Text block –
----

Fancy Pants Post-Easter Eggs

I had the chance to try my hand at pysanky/pysanka egg dying last week.

Matt's mom had suggested it as an Easter activity--which would have been more appropriate timewise--but we got carried away eating, playing games, telling stories, etc and it didn't materialize that day.  Still, I was keen to try it and figured better late than not at all.  I haven't seen many in person, but those pysanky eggs look so dang cool
Sharon had made them at least once before--many years back--but it was a totally new skill for Matt and me.  Years ago I bought an elaborately patterned orange egg on a total impulse at a craft fair.  I had no idea how it was made at the time, but knew it sure looked radical.  The really good ones remind me of stained glass and mandalas.
And may I just say:  What a crazy artistic process!  Each egg is SO many layers of dye and wax.  It was like regular Easter egg dying on steroids, in the best way possible.  I had to marvel that some clever Ukrainian had thought of it oh so many generations ago.  As I do with so many, many things.
As a kid I used crayons to draw patterns on Easter eggs before dying them.  The waxy crayon layer would prevent the dye from reaching the egg's surface.  This is the same premise in pysanky.  There is a little more finesse, strategy, and skill involved though.

----

What you will do –
• a. Decide whether each of these statements agrees with the post on egg dyeing. For each one, reply yes or no and quote the words of the post that decide it.
(i) Matt had made pysanky eggs before.
(ii) The orange egg was bought at a craft fair.
(iii) The writer has seen a large number of pysanky eggs in person.
• b. Using the post on egg dyeing, answer the questions below, marking your answers in the same way.
(i) Who suggested the egg dyeing as an Easter activity?
(ii) Of what two things do the really good eggs remind the writer?
(iii) What did the writer use as a kid to draw patterns on Easter eggs?

Information supplied –

----

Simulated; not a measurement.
{"formula": "Na2Be4(B2O5)(BO3)2", "space_group": "P1", "property": "relaxed structure and ground state", "method": {"name": "r²SCAN+rVV10", "program": "dft", "in_general": "The crystal is relaxed with density functional theory in a plane-wave PAW code, using r²SCAN+rVV10, with spin. That is r²SCAN, a meta-GGA functional, with the nonlocal rVV10 term for dispersion forces. DFT starts from a learned potential's guess (PET-MAD or PET-OMat) where that lies near the starting structure, and from the starting structure too where the guess goes far. A few collinear magnetic orders are tried wherever a moment survives, and the relaxation keeps the starting symmetry unless such an order lowers it. All this is at 0 K, for perfectly ordered crystals, without zero-point energy, spin–orbit coupling or a Hubbard U."}, "values": {"volume_Å3_per_atom": 9.45, "density_g_per_cm3": 2.52, "formation_energy_eV_per_atom": -2.726, "cohesive_energy_eV_per_atom": 6.27, "band_gap_eV": 5.58, "least_direct_gap_eV": 5.58, "magnetic_order": "none"}, "structure": {"cell": {"a": 8.825, "b": 12.637, "c": 15.195, "alpha": 90, "beta": 89.99, "gamma": 69.46}, "sites": [["Na", "1a", 0, 0, 0], ["Na", "1a", 0.0091, 0.4991, 0.6641], ["Na", "1a", 0.0236, 0.4329, 0.2063], ["Na", "1a", 0.0273, 0.9538, 0.5332], ["Na", "1a", 0.1121, 0.5475, 0.9005], ["Na", "1a", 0.1233, 0.9866, 0.7626], ["Na", "1a", 0.1292, 0.4681, 0.4376], ["Na", "1a", 0.1844, 0.9087, 0.2998], ["Na", "1a", 0.4746, 0.0324, 0.7984], ["Na", "1a", 0.5251, 0.4857, 0.9374], ["Na", "1a", 0.5255, 0.9668, 0.2624], ["Na", "1a", 0.528, 0.4143, 0.4021], ["Na", "1a", 0.6229, 0.0016, 0.0391], ["Na", "1a", 0.6275, 0.5159, 0.7025], ["Na", "1a", 0.6472, 0.961, 0.5083], ["Na", "1a", 0.6546, 0.441, 0.1609], ["Be", "1a", 0.0334, 0.7967, 0.887], ["Be", "1a", 0.0352, 0.2651, 0.0614], ["Be", "1a", 0.0445, 0.2743, 0.5513], ["Be", "1a", 0.0644, 0.7384, 0.3932], ["Be", "1a", 0.0975, 0.1899, 0.8895], ["Be", "1a", 0.1021, 0.6902, 0.0552], ["Be", "1a", 0.107, 0.1503, 0.3973], ["Be", "1a", 0.1121, 0.6587, 0.5625], ["Be", "1a", 0.2877, 0.3016, 0.8061], ["Be", "1a", 0.2999, 0.7788, 0.6366], ["Be", "1a", 0.309, 0.2543, 0.3091], ["Be", "1a", 0.3142, 0.772, 0.1466], ["Be", "1a", 0.3313, 0.1831, 0.6462], ["Be", "1a", 0.3335, 0.7033, 0.809], ["Be", "1a", 0.3337, 0.1796, 0.1372], ["Be", "1a", 0.3606, 0.6501, 0.3022], ["Be", "1a", 0.5326, 0.2827, 0.0626], ["Be", "1a", 0.5392, 0.7928, 0.8981], ["Be", "1a", 0.5462, 0.2534, 0.5552], ["Be", "1a", 0.5509, 0.7559, 0.3899], ["Be", "1a", 0.5892, 0.1934, 0.8956], ["Be", "1a", 0.6059, 0.6705, 0.0519], ["Be", "1a", 0.6105, 0.679, 0.5615], ["Be", "1a", 0.619, 0.1459, 0.3877], ["Be", "1a", 0.7902, 0.295, 0.8115], ["Be", "1a", 0.8065, 0.7634, 0.1479], ["Be", "1a", 0.8072, 0.7877, 0.6379], ["Be", "1a", 0.8162, 0.2523, 0.3063], ["Be", "1a", 0.8276, 0.6997, 0.8051], ["Be", "1a", 0.8346, 0.166, 0.1385], ["Be", "1a", 0.8358, 0.1913, 0.6476], ["Be", "1a", 0.8557, 0.6539, 0.3129], ["B", "1a", 0.0603, 0.242, 0.7241], ["B", "1a", 0.0714, 0.7267, 0.725], ["B", "1a", 0.0788, 0.1944, 0.2257], ["B", "1a", 0.0833, 0.7089, 0.2247], ["B", "1a", 0.3013, 0.2498, 0.9746], ["B", "1a", 0.3039, 0.4851, 0.0917], ["B", "1a", 0.3109, 0.7492, 0.9766], ["B", "1a", 0.3163, 0.9886, 0.9404], ["B", "1a", 0.3189, 0.4591, 0.2591], ["B", "1a", 0.3212, 0.9735, 0.1094], ["B", "1a", 0.3293, 0.98, 0.6084], ["B", "1a", 0.3317, 0.2029, 0.4747], ["B", "1a", 0.335, 0.705, 0.4753], ["B", "1a", 0.3403, 0.9581, 0.44], ["B", "1a", 0.3469, 0.4911, 0.7632], ["B", "1a", 0.3516, 0.4585, 0.5932], ["B", "1a", 0.563, 0.7509, 0.7247], ["B", "1a", 0.5654, 0.2323, 0.7266], ["B", "1a", 0.574, 0.2069, 0.2242], ["B", "1a", 0.5906, 0.6928, 0.2234], ["B", "1a", 0.7991, -0.0043, 0.8493], ["B", "1a", 0.8079, 0.2392, 0.9758], ["B", "1a", 0.8157, 0.7422, 0.9756], ["B", "1a", 0.8168, 0.4734, 0.5177], ["B", "1a", 0.8187, 0.2201, 0.4746], ["B", "1a", 0.82, 0.9893, 0.6818], ["B", "1a", 0.8214, 0.4552, 0.3527], ["B", "1a", 0.8261, 0.7207, 0.474], ["B", "1a", 0.835, 0.963, 0.1823], ["B", "1a", 0.84, 0.4915, 0.8485], ["B", "1a", 0.8438, 0.4715, 0.0164], ["B", "1a", 0.8696, 0.9469, 0.3509], ["O", "1a", 0.004, 0.7138, 0.1469], ["O", "1a", 0.0122, 0.1757, 0.3028], ["O", "1a", 0.0165, 0.6895, 0.302], ["O", "1a", 0.1855, 0.0191, 0.4179], ["O", "1a", 0.202, 0.5281, 0.5695], ["O", "1a", 0.2059, 0.2584, 0.7234], ["O", "1a", 0.2072, 0.5615, 0.0349], ["O", "1a", 0.2123, 0.7489, 0.7236], ["O", "1a", 0.2143, 0.0607, 0.8821], ["O", "1a", 0.2159, 0.2231, 0.2249], ["O", "1a", 0.2172, 0.2663, 0.8973], ["O", "1a", 0.2274, 0.2411, 0.0521], ["O", "1a", 0.2297, 0.7251, 0.2275], ["O", "1a", 0.229, 0.7605, 0.8979], ["O", "1a", 0.2298, 0.7586, 0.0546], ["O", "1a", 0.2436, 0.7241, 0.5509], ["O", "1a", 0.2445, 0.2248, 0.5512], ["O", "1a", 0.2445, 0.4762, 0.1764], ["O", "1a", 0.2487, 0.209, 0.397], ["O", "1a", 0.2474, 0.9112, 0.6308], ["O", "1a", 0.2586, 0.4322, 0.7972], ["O", "1a", 0.2576, 0.9781, 0.0242], ["O", "1a", 0.2641, 0.6911, 0.3977], ["O", "1a", 0.2889, 0.3849, 0.3157], ["O", "1a", 0.3055, 0.8974, 0.1678], ["O", "1a", 0.3529, 0.0547, 0.6656], ["O", "1a", 0.3863, 0.569, 0.8115], ["O", "1a", 0.3966, 0.047, 0.1312], ["O", "1a", 0.3967, 0.9707, 0.5238], ["O", "1a", 0.4098, 0.4681, 0.6778], ["O", "1a", 0.4136, 0.5191, 0.2827], ["O", "1a", 0.4454, 0.8878, 0.3817], ["O", "1a", 0.4476, 0.382, 0.5363], ["O", "1a", 0.4557, 0.4153, 0.0694], ["O", "1a", 0.4627, 0.2364, 0.9764], ["O", "1a", 0.4699, 0.9243, 0.9179], ["O", "1a", 0.4745, 0.7254, 0.9736], ["O", "1a", 0.4812, 0.7554, 0.8023], ["O", "1a", 0.4867, 0.227, 0.8042], ["O", "1a", 0.4906, 0.7034, 0.4764], ["O", "1a", 0.4897, 0.2196, 0.1474], ["O", "1a", 0.497, 0.1785, 0.4752], ["O", "1a", 0.4995, 0.2114, 0.6496], ["O", "1a", 0.4993, 0.7228, 0.6493], ["O", "1a", 0.507, 0.1828, 0.2995], ["O", "1a", 0.5106, 0.6922, 0.1462], ["O", "1a", 0.5153, 0.6917, 0.3022], ["O", "1a", 0.6909, 0.5397, 0.0357], ["O", "1a", 0.6945, 0.0625, 0.909], ["O", "1a", 0.7057, 0.256, 0.7263], ["O", "1a", 0.7087, 0.7669, 0.7236], ["O", "1a", 0.7222, 0.2191, 0.2246], ["O", "1a", 0.7183, 0.2598, 0.9004], ["O", "1a", 0.725, 0.0159, 0.3829], ["O", "1a", 0.7267, 0.5517, 0.5754], ["O", "1a", 0.7317, 0.2414, 0.0547], ["O", "1a", 0.7343, 0.7525, 0.5491], ["O", "1a", 0.7361, 0.2243, 0.3964], ["O", "1a", 0.7361, 0.7474, 0.8975], ["O", "1a", 0.7407, 0.2223, 0.5525], ["O", "1a", 0.74, 0.736, 0.0529], ["O", "1a", 0.7452, 0.6942, 0.2235], ["O", "1a", 0.7424, -0.0021, 0.7633], ["O", "1a", 0.7474, 0.7259, 0.3957], ["O", "1a", 0.7459, 0.8963, 0.166], ["O", "1a", 0.7506, 0.4608, 0.4359], ["O", "1a", 0.7565, 0.4258, 0.8212], ["O", "1a", 0.7996, 0.3817, 0.2929], ["O", "1a", 0.8116, 0.9108, 0.6233], ["O", "1a", 0.8474, 0.0387, 0.1216], ["O", "1a", 0.8656, 0.5679, 0.7929], ["O", "1a", 0.9023, 0.0589, 0.6626], ["O", "1a", 0.9077, 0.4804, 0.9332], ["O", "1a", 0.9081, 0.5223, 0.3328], ["O", "1a", 0.9131, 0.9553, 0.2631], ["O", "1a", 0.9319, 0.3945, 0.0758], ["O", "1a", 0.9528, 0.9282, 0.8707], ["O", "1a", 0.9714, 0.4067, 0.5369], ["O", "1a", 0.9707, 0.7443, 0.9746], ["O", "1a", 0.9725, 0.214, 0.9743], ["O", "1a", 0.9774, 0.2106, 0.4743], ["O", "1a", 0.9829, 0.8715, 0.4022], ["O", "1a", 0.9832, 0.2408, 0.6464], ["O", "1a", 0.9887, 0.2271, 0.8013], ["O", "1a", 0.9924, 0.6844, 0.4758], ["O", "1a", 0.9968, 0.7261, 0.8039], ["O", "1a", 1.0012, 0.7046, 0.65], ["O", "1a", 1.004, 0.1922, 0.1469]], "relaxed_in": "r²SCAN+rVV10", "starting_structure": "a measured one from the Crystallography Open Database", "before_relaxation": {"space_group": "P1", "cell": {"a": 8.844, "b": 12.735, "c": 15.25, "alpha": 89.93, "beta": 89.99, "gamma": 69.72}, "sites": [["Na", "1a", 0, 0, 0], ["Na", "1a", 0.0025, 0.5098, 0.6592], ["Na", "1a", 0.0174, 0.4469, 0.1992], ["Na", "1a", 0.0224, 0.9625, 0.5289], ["Na", "1a", 0.1113, 0.5504, 0.8976], ["Na", "1a", 0.1203, 0.9934, 0.7582], ["Na", "1a", 0.124, 0.4772, 0.4324], ["Na", "1a", 0.1764, 0.9208, 0.2933], ["Na", "1a", 0.472, 0.0388, 0.7917], ["Na", "1a", 0.5167, 0.4963, 0.934], ["Na", "1a", 0.5195, 0.9737, 0.256], ["Na", "1a", 0.5231, 0.4264, 0.3996], ["Na", "1a", 0.6191, 0.0129, 0.0351], ["Na", "1a", 0.6266, 0.5157, 0.694], ["Na", "1a", 0.6404, 0.9753, 0.5073], ["Na", "1a", 0.6527, 0.4481, 0.1559], ["Be", "1a", 0.0294, 0.8028, 0.8827], ["Be", "1a", 0.0321, 0.2748, 0.0568], ["Be", "1a", 0.0405, 0.2827, 0.5473], ["Be", "1a", 0.0571, 0.751, 0.3886], ["Be", "1a", 0.0942, 0.1981, 0.8851], ["Be", "1a", 0.1, 0.6957, 0.051], ["Be", "1a", 0.1042, 0.1602, 0.3929], ["Be", "1a", 0.1083, 0.6684, 0.5578], ["Be", "1a", 0.2859, 0.3081, 0.802], ["Be", "1a", 0.2971, 0.7875, 0.6321], ["Be", "1a", 0.3056, 0.2641, 0.3047], ["Be", "1a", 0.3092, 0.7814, 0.1414], ["Be", "1a", 0.3294, 0.1906, 0.6412], ["Be", "1a", 0.3289, 0.7095, 0.8042], ["Be", "1a", 0.3299, 0.1873, 0.1324], ["Be", "1a", 0.3536, 0.662, 0.2982], ["Be", "1a", 0.5298, 0.2902, 0.0581], ["Be", "1a", 0.5354, 0.7984, 0.8928], ["Be", "1a", 0.5425, 0.2648, 0.5514], ["Be", "1a", 0.5459, 0.7662, 0.3854], ["Be", "1a", 0.5873, 0.201, 0.8906], ["Be", "1a", 0.6022, 0.6788, 0.0479], ["Be", "1a", 0.6065, 0.6871, 0.557], ["Be", "1a", 0.6148, 0.1574, 0.3841], ["Be", "1a", 0.7879, 0.3041, 0.8077], ["Be", "1a", 0.8017, 0.7743, 0.1429], ["Be", "1a", 0.8032, 0.7953, 0.6339], ["Be", "1a", 0.8116, 0.2641, 0.302], ["Be", "1a", 0.8241, 0.706, 0.8007], ["Be", "1a", 0.8313, 0.1758, 0.1346], ["Be", "1a", 0.8325, 0.1986, 0.643], ["Be", "1a", 0.8495, 0.6652, 0.3087], ["B", "1a", 0.0581, 0.2491, 0.7201], ["B", "1a", 0.0668, 0.736, 0.7201], ["B", "1a", 0.0751, 0.2052, 0.2217], ["B", "1a", 0.0776, 0.719, 0.2201], ["B", "1a", 0.2983, 0.2576, 0.9704], ["B", "1a", 0.3018, 0.4925, 0.0885], ["B", "1a", 0.3069, 0.7564, 0.9718], ["B", "1a", 0.3118, 0.9954, 0.9335], ["B", "1a", 0.3141, 0.4692, 0.2566], ["B", "1a", 0.3169, 0.982, 0.1032], ["B", "1a", 0.3259, 0.9886, 0.6025], ["B", "1a", 0.3265, 0.2142, 0.4708], ["B", "1a", 0.3291, 0.7163, 0.4704], ["B", "1a", 0.3363, 0.9676, 0.4331], ["B", "1a", 0.3386, 0.4991, 0.7599], ["B", "1a", 0.3451, 0.4696, 0.5889], ["B", "1a", 0.56, 0.7553, 0.7199], ["B", "1a", 0.5625, 0.241, 0.722], ["B", "1a", 0.5708, 0.2164, 0.22], ["B", "1a", 0.585, 0.7037, 0.2192], ["B", "1a", 0.7959, 0.003, 0.8471], ["B", "1a", 0.8056, 0.2468, 0.9714], ["B", "1a", 0.8122, 0.749, 0.9709], ["B", "1a", 0.8126, 0.482, 0.5125], ["B", "1a", 0.8151, 0.2298, 0.4704], ["B", "1a", 0.8161, 0.9964, 0.678], ["B",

----

Task-by-task results –
• a.
(i) No: "it was a totally new skill for Matt and me"
(ii) Yes: "I bought an elaborately patterned orange egg on a total impulse at a craft fair"
(iii) No: "I haven't seen many in person"

• b.
(i) Matt's mom suggested it.
(ii) They remind the writer of stained glass and mandalas.
(iii) The writer used crayons.